Individual, colourful, sensitive, humorous, sensual, spontaneous and adventurous. Pauline's art is an extension of her personality and the same description applies to both. Throughout her career as a printmaker and painter Pauline has responded to her environment and, since moving permanently to Hydra, she has naturally turned to her surroundings for source material and inspiration. (Note: Pauline left Hydra to return to the UK in 2022 and no longer lives on the island.)
She has, I think, been teetering on the brink of pure abstraction for some time, but unable to resist the temptation of that horizontal line. There is a seduction in the familiar, a safety, and it would have been easier for her to carry on ploughing that same furrow, it worked after all, and those paintings, dynamic and evocative, brought memories of Greece to many a dark Northern wall. But that isn't Pauline, she likes to take risks. I ask about the process.

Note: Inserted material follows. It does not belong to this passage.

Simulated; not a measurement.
{"formula": "La3CrWO6S3", "space_group": "P6_3/m", "property": "surface energy and band edges", "of": {"face": "(1 0 -1 0)", "termination": "half a plane of Cr, with S at 0.36 Å beneath it as cut"}, "method": {"name": "r²SCAN on a slab, with HSE06 for the band edges that are marked so", "program": "dft", "known_error": "Magnets with a gap are untested, and on ten faces of other crystals ionisation energies were on average 0.8 eV too low in r²SCAN and 0.4 eV off in HSE06, and up to 1.7 and 1.1 too low."}, "notes": ["The slab was started in the crystal's magnetic order, and no other was tried at the face.", "The band edges are the crystal's own, and leave out the face's states in the gap.", "The moments are sizes, for each element's outermost atoms, however deep those lie. Each is within a sphere whose radius is about 0.4 of its atom's shortest bond, so a change in that bond at the face changes the value by that alone.", "The cut leaves half of one plane on each side, and a face that ends in a whole plane can have very different values.", "The slab's atoms weren't shaken in DFT, so any distortion that orders the orbitals at the face may have been missed. In our tests with a U on six faces whose ions have a choice of orbitals, shaking lowered two surface energies, by 12 and 23%.", "The slab is bare and stoichiometric. A learned potential (PET-OMat) chose its cut and starting positions, from which r²SCAN relaxed it, with its middle held. A reconstruction may have been missed.", "The values leave out spin–orbit coupling.", "The remaining notes are on the crystal's structure and ground state.", "r²SCAN can choose the wrong magnetic order, or give one to a crystal that really has none."], "caution": "Some of these results are doubtful; see the notes after them.", "structure": {"cell": {"a": 9.455, "c": 5.553}, "sites": [["La", "6h", 0.4081, 0.0889, 0.25], ["Cr", "2b", 0, 0, 0], ["W", "2c", "1/3", "2/3", 0.25], ["O", "12i", 0.1631, 0.5284, 0.0265], ["S", "6h", 0.0442, 0.8199, 0.25]], "relaxed_in": "r²SCAN", "starting_structure": "a calculated one from the Materials Project", "slab": {"atoms": 84, "thickness_A": 24.6, "surface_cell": {"a": 5.55, "b": 9.45, "gamma": 90.0}}}, "values": {"surface_energy_J_per_m2": 1.22, "ionisation_energy_eV": 5.24, "electron_affinity_eV": 3.3, "ionisation_energy_hse06_eV": 5.45, "electron_affinity_hse06_eV": 2.81, "gap_at_face_eV": 1.1, "filled_surface_states_above_valence_top_eV": 0.45, "empty_surface_states_below_conduction_bottom_eV": 0.4, "tensile_surface_stress_averaged_over_directions_N_per_m": 1.8, "outer_atoms_move_out_from_slab_middle_A": {"Cr": -0.23}, "moment_within_spheres_of_topmost_atoms_μB": {"Cr": 2.52}, "their_moment_within_spheres_in_the_crystal_μB": {"Cr": 2.54}}, "ground_state": {"method": "r²SCAN", "program": "dft", "energy_above_hull_meV_per_atom": 0, "magnetic_order": "antiferromagnetic"}, "notes_on_the_results": {"notes": ["The cut breaks 11.4 Cr–S (2.39 Å), 7.6 La–O (2.53 Å) and 7.6 La–S (3.01 to 3.09 Å) bonds per nm², besides 3.8 Cr–Cr (2.78 Å) contacts, for the two new faces together.", "Another cut of this face, which the learned potential puts about as low or lower, wasn't calculated to the end or failed a check.", "The remaining notes are on the crystal's structure and ground state.", "Without a U, the gap in r²SCAN of a compound with moments on an open d shell can be several times too narrow."]}, "run_times": {"this_property": ["The learned potential PET-OMat, first guess at the structure, which DFT may not use (28 atoms): 15 s on 4 vCPUs (AMD EPYC).", "The learned potential PET-OMat, screening and relaxations of candidate slabs, 3 runs: from 82 s (at most 96 atoms, 1 face) to 8.5 min (at most 200 atoms, 9 faces) on 16 vCPUs (AMD EPYC), summing to 13 min.", "r²SCAN relaxation in a fixed cell, 4 runs (spin-polarised, cell with vacuum): from 94 s (56 atoms, 6 k-points, 8 steps) to 3.3 min (140 atoms, 3 k-points, 6 steps) on 16 vCPUs (AMD EPYC), summing to 8.7 min.", "r²SCAN single point, 10 runs (spin-polarised): from 11 s (28 atoms, 36 k-points) to 4.6 min (140 atoms, 8 k-points, cell with vacuum) on 16 vCPUs (AMD EPYC), summing to 20 min.", "r²SCAN single point (84 atoms, 60 k-points, spin-polarised, cell with vacuum): 12 min on 32 vCPUs (AMD EPYC).", "r²SCAN single point with band energies, 3 runs (spin-polarised): from 15 s (28 atoms, 36 k-points, bands at 1 k-point) to 13 min (140 atoms, 8 k-points, bands at 22 k-points, cell with vacuum) on 16 vCPUs (AMD EPYC), summing to 19 min.", "HSE06 single point with band energies (28 atoms, 36 k-points, bands at 3 k-points, spin-polarised): 2.3 min on 16 vCPUs (AMD EPYC).", "HSE06 single point, 2 runs (spin-polarised, cell with vacuum): 5.0 min (56 atoms, 6 k-points) and 7.1 min (84 atoms, 3 k-points) on 16 vCPUs (AMD EPYC).", "Together these used 26 vCPU-hours.", "These runs were for 3 cuts of its faces together."]}}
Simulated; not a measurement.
{"formula": "Zn2WO4", "space_group": "C2/c", "property": "relaxed structure and formation energy", "method": {"name": "r²SCAN+U (U = 3 eV on W)", "program": "dft", "known_error": "On oxides and halides with a U in our tests, it missed measured formation enthalpies by 0.03 eV per atom and volumes by 1% on average. Its competing phases and elements may have used one too. Put on one zero, their energies agreed within 0.13 meV per atom in nine of ten, but about one magnetic run in fifty ended in another state."}, "notes": ["A learned potential took the relaxation's first steps, and DFT finished it. No distortion of lower symmetry was looked for, except any that an order of spins or orbitals brings, so the crystal may be unstable against one.", "The values with spin–orbit coupling rest on a further run, with no atom moved. All the others leave it out.", "The hull is built from a list of measured and predicted phases of these elements, in the same method. Most of those were relaxed by a learned potential and then loosely by DFT, which in a few left the potential's cell as it was.", "The energies of the metals with a U, and of O₂, F₂ and Cl₂, each have a shift that is fitted to measured formation enthalpies.", "A label such as O1 counts that element's sites, in the structure's order.", "The formation energy is relative to hcp Zn, W's fitted energy and O₂'s fitted energy.", "Our list of phases has no other structure of this formula, so none was compared.", "The formation energy isn't corrected for spin–orbit coupling.", "In our tests on oxides, the gap in r²SCAN with a U missed measured ones by 0.5 eV on average, and was about as often too wide as too narrow."], "caution": "Some of these results are doubtful; see the notes after them.", "values": {"formation_energy_eV_per_atom": -1.712, "energy_above_hull_meV_per_atom": 133, "band_gap_eV": 1.48, "gap_is_direct": false, "least_direct_gap_eV": 1.5, "density_g_per_cm3": 6.71, "volume_Å3_per_atom": 13.38, "magnetic_order": "none", "band_gap_with_spin_orbit_eV": 1.42, "least_direct_gap_with_spin_orbit_eV": 1.44, "dimensions_of_bonding": 3, "is_polar": false, "nearest_neighbours_Å": {"W–O": 1.78, "Zn–O": 1.99}, "neighbours": {"Zn": "4 O (3 at 1.99 to 2.22 and 1 at 2.69 Å) and 1 Zn at 2.33 Å [ZnO₄, all to one side, with angles of 66 to 144°]", "W": "6 O (2 at 1.78, 2 at 1.90 and 2 at 2.20 Å) [WO₆ octahedron, uneven bonds, angles 74 to 102°]", "O1": "2 W at 1.90 and 2.20 Å and 2 Zn at 1.99 and 2.69 Å", "O2": "1 W at 1.78 Å and 2 Zn at 2.15 and 2.22 Å"}, "shortest_distances_of_other_pairs_Å": {"W–W": 3.28, "Zn–W": 3.41}, "lowest_mixture_of_other_formulas": [{"formula": "ZnWO4", "space_group": "P2/c", "share_of_atoms": 0.571, "formation_energy_eV_per_atom": -2.089, "structure_is_from": "the Materials Project"}, {"formula": "ZnO", "space_group": "P6_3mc", "share_of_atoms": 0.381, "formation_energy_eV_per_atom": -1.71, "structure_is_from": "the Materials Project"}, {"formula": "W", "share_of_atoms": 0.048}], "energy_above_that_mixture_meV_per_atom": 133}, "structure": {"cell": {"a": 7.931, "b": 10.896, "c": 4.792, "beta": 115.26}, "sites": [["Zn", "8f", 0.1431, 0.1197, 0.4663], ["W", "4e", 0, 0.6028, 0.25], ["O", "8f", 0.1516, 0.4501, 0.1587], ["O", "8f", 0.1515, 0.2948, 0.6766]], "relaxed_in": "r²SCAN+U (U = 3 eV on W)", "before_relaxation": {"source": "a calculated one from the Open Quantum Materials Database", "space_group": "C2/c", "cell": {"a": 7.928, "b": 10.873, "c": 4.813, "beta": 114.8}, "sites": [["Zn", "8f", 0.1409, 0.1175, 0.4682], ["W", "4e", 0, 0.6033, 0.25], ["O", "8f", 0.1525, 0.4503, 0.1577], ["O", "8f", 0.1535, 0.2924, 0.6783]]}}, "notes_on_the_results": {"notes": ["Through its 4 O, Zn shares edges with 1 Zn and 2 W, and corners with 2 Zn (Zn–O–Zn 97°) and 2 W. Through its 6 O, W shares edges with 4 Zn and 2 W, and corners with 4 Zn.", "The relaxed crystal is itself among the listed phases, one built by analogy with a form of Hg₂WO₄.", "The lowest calculated mixture of competing phases rests on the fitted energy of W, with which that metal's compounds are usually off by 0.1 eV for each of its atoms, and seldom by over 0.3. Alloys and other metal-rich compounds of W are left out in r²SCAN+U, and one of them might lower the mixture.", "No moments survive from a start with parallel spins.", "Occupations of the d shells' natural orbitals, out of 1 for each spin, with U = 3 eV on W: W, 0.38 × 2, 0.35 × 2, 0.34 in both spins.", "The band gap is indirect, from a point near k = (0.42, 0.01, −0.31) to a point near k = (0.52, 0.03, −0.35). At their nearest, the two edges' k-points lie 0.08 Å⁻¹ apart. The least direct gap lies at a point near k = (0.46, 0.03, −0.33). Here k is in the reciprocal axes of the conventional cell."]}, "run_times": {"relaxation_and_ground_state": ["The learned potential PET-MAD, first guess at the structure, which DFT may not use (14 atoms): 15 s on 4 vCPUs (AMD EPYC).", "r²SCAN+U single point, 3 runs (14 atoms): from 6 s (36 k-points) to 16 s (200 k-points) on 4 vCPUs (AMD EPYC), summing to 35 s.", "r²SCAN+U relaxation (14 atoms, 48 k-points, 8 steps): 19 s on 4 vCPUs (AMD EPYC).", "r²SCAN+U single point with band energies, 3 runs (14 atoms, 200 k-points): from 8 s (bands at 120 k-points) to 10 s (bands at 51 k-points) on 16 vCPUs (AMD EPYC), summing to 28 s.", "r²SCAN+U+SOC single point with band energies (14 atoms, 36 k-points, bands at 14 k-points): 26 s on 16 vCPUs (AMD EPYC).", "Together these used 19 vCPU-minutes."]}}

"I start by laying down colour, I throw it on actually, mixing the paint from pure pigments myself, then moving the canvas round on the floor, not using a brush. Then at a certain point, I'll decide it's ready to go on the wall and start working with brushes or even my fingers, taking off colour with rags, very much in the way I've always worked. But the difference is that I'm just intuitively following the marks and colours, there's no idea of consciously relating it to something else. The other big change is that, whereas before I was using just three colours, now I'm working with 6 or 7".
Earlier she'd shown me the painting that had set her off down this path. It was a large square canvas evoking a cloudy sunset. But there was something new, a strand of bright red.
"I threw it on, it could have been sheer desperation - here I am doing another greyish landscape." But it was that red Cadmium Vermillion pigment, and the way she's applied it that opened the door to these new, exciting paintings, works that are not representations of the material world in a literal sense, but are very definitely of this place and this time".